ASSIGNMENT: Return, exactly as written, every line from the first line of the data below through the line that contains "According to r2SCAN".

RECORDS Block Start

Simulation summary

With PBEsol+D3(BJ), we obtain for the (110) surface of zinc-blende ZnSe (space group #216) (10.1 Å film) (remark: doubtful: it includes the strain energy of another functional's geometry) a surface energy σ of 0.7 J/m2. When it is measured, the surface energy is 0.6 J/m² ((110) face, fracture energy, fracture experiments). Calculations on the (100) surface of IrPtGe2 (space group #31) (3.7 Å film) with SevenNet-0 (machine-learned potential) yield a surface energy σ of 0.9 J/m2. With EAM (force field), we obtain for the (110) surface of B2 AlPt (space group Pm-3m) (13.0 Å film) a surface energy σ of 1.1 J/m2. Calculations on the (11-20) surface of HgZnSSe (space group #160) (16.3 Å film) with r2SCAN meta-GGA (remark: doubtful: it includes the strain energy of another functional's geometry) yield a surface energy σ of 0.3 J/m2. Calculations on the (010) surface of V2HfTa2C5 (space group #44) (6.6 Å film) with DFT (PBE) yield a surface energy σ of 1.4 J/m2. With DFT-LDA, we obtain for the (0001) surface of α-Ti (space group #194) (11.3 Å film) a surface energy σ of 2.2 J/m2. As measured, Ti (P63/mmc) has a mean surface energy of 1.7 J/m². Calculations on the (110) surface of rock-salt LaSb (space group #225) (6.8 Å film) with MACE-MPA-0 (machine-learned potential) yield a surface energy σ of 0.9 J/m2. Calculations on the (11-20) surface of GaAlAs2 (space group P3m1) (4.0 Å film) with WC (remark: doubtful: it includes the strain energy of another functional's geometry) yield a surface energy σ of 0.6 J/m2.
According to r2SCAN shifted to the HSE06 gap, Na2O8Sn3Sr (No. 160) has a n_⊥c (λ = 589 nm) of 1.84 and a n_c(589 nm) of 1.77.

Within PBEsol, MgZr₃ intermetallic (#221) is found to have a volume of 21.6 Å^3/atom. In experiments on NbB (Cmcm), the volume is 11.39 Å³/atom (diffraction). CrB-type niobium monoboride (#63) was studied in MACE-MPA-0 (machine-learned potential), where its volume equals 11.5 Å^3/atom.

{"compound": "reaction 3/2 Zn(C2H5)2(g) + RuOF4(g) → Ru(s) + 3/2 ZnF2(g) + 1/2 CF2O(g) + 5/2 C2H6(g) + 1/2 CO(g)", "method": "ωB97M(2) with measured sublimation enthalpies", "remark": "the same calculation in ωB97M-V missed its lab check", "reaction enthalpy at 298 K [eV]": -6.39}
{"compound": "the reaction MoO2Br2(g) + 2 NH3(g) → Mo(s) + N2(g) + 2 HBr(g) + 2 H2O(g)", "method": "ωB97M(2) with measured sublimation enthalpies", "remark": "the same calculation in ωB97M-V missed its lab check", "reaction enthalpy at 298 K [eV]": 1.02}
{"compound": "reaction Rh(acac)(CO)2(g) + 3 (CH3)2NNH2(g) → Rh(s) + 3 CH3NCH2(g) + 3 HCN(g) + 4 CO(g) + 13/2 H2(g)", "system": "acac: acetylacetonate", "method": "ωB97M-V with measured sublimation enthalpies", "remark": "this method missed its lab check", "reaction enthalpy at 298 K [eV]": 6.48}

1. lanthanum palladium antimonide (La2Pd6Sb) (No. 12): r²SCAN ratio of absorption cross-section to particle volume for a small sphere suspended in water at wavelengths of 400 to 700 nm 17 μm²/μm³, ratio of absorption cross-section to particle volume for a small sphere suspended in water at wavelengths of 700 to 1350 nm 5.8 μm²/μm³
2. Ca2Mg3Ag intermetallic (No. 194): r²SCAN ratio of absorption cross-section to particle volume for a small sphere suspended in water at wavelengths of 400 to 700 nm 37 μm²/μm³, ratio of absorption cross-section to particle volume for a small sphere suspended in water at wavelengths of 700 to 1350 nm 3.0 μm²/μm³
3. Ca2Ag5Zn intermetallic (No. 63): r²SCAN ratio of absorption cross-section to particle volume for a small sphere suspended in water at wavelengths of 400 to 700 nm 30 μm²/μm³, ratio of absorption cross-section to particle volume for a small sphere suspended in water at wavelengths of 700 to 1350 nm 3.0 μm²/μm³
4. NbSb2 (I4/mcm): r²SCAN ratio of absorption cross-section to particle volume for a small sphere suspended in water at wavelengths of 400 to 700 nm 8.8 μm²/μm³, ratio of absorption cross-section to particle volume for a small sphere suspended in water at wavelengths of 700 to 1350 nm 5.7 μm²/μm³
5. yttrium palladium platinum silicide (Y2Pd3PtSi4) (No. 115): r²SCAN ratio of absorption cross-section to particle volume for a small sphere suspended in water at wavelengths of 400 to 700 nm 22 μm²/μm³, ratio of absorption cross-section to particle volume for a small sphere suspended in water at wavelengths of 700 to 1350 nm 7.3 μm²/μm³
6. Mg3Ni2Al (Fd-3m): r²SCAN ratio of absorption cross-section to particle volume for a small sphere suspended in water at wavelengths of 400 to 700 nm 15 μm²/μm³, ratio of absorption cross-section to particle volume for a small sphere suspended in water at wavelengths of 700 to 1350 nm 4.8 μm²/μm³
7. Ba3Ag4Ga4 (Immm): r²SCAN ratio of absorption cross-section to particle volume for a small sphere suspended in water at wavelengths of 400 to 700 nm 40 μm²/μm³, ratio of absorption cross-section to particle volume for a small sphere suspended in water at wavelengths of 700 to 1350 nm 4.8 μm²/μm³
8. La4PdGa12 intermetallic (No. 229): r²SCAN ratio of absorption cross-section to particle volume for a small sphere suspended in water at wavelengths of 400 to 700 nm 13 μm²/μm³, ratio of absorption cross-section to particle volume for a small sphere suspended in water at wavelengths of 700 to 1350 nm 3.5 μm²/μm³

RECORDS Block End

ANSWER TO THE EXERCISE:
Simulation summary

With PBEsol+D3(BJ), we obtain for the (110) surface of zinc-blende ZnSe (space group #216) (10.1 Å film) (remark: doubtful: it includes the strain energy of another functional's geometry) a surface energy σ of 0.7 J/m2. When it is measured, the surface energy is 0.6 J/m² ((110) face, fracture energy, fracture experiments). Calculations on the (100) surface of IrPtGe2 (space group #31) (3.7 Å film) with SevenNet-0 (machine-learned potential) yield a surface energy σ of 0.9 J/m2. With EAM (force field), we obtain for the (110) surface of B2 AlPt (space group Pm-3m) (13.0 Å film) a surface energy σ of 1.1 J/m2. Calculations on the (11-20) surface of HgZnSSe (space group #160) (16.3 Å film) with r2SCAN meta-GGA (remark: doubtful: it includes the strain energy of another functional's geometry) yield a surface energy σ of 0.3 J/m2. Calculations on the (010) surface of V2HfTa2C5 (space group #44) (6.6 Å film) with DFT (PBE) yield a surface energy σ of 1.4 J/m2. With DFT-LDA, we obtain for the (0001) surface of α-Ti (space group #194) (11.3 Å film) a surface energy σ of 2.2 J/m2. As measured, Ti (P63/mmc) has a mean surface energy of 1.7 J/m². Calculations on the (110) surface of rock-salt LaSb (space group #225) (6.8 Å film) with MACE-MPA-0 (machine-learned potential) yield a surface energy σ of 0.9 J/m2. Calculations on the (11-20) surface of GaAlAs2 (space group P3m1) (4.0 Å film) with WC (remark: doubtful: it includes the strain energy of another functional's geometry) yield a surface energy σ of 0.6 J/m2.
According to r2SCAN shifted to the HSE06 gap, Na2O8Sn3Sr (No. 160) has a n_⊥c (λ = 589 nm) of 1.84 and a n_c(589 nm) of 1.77.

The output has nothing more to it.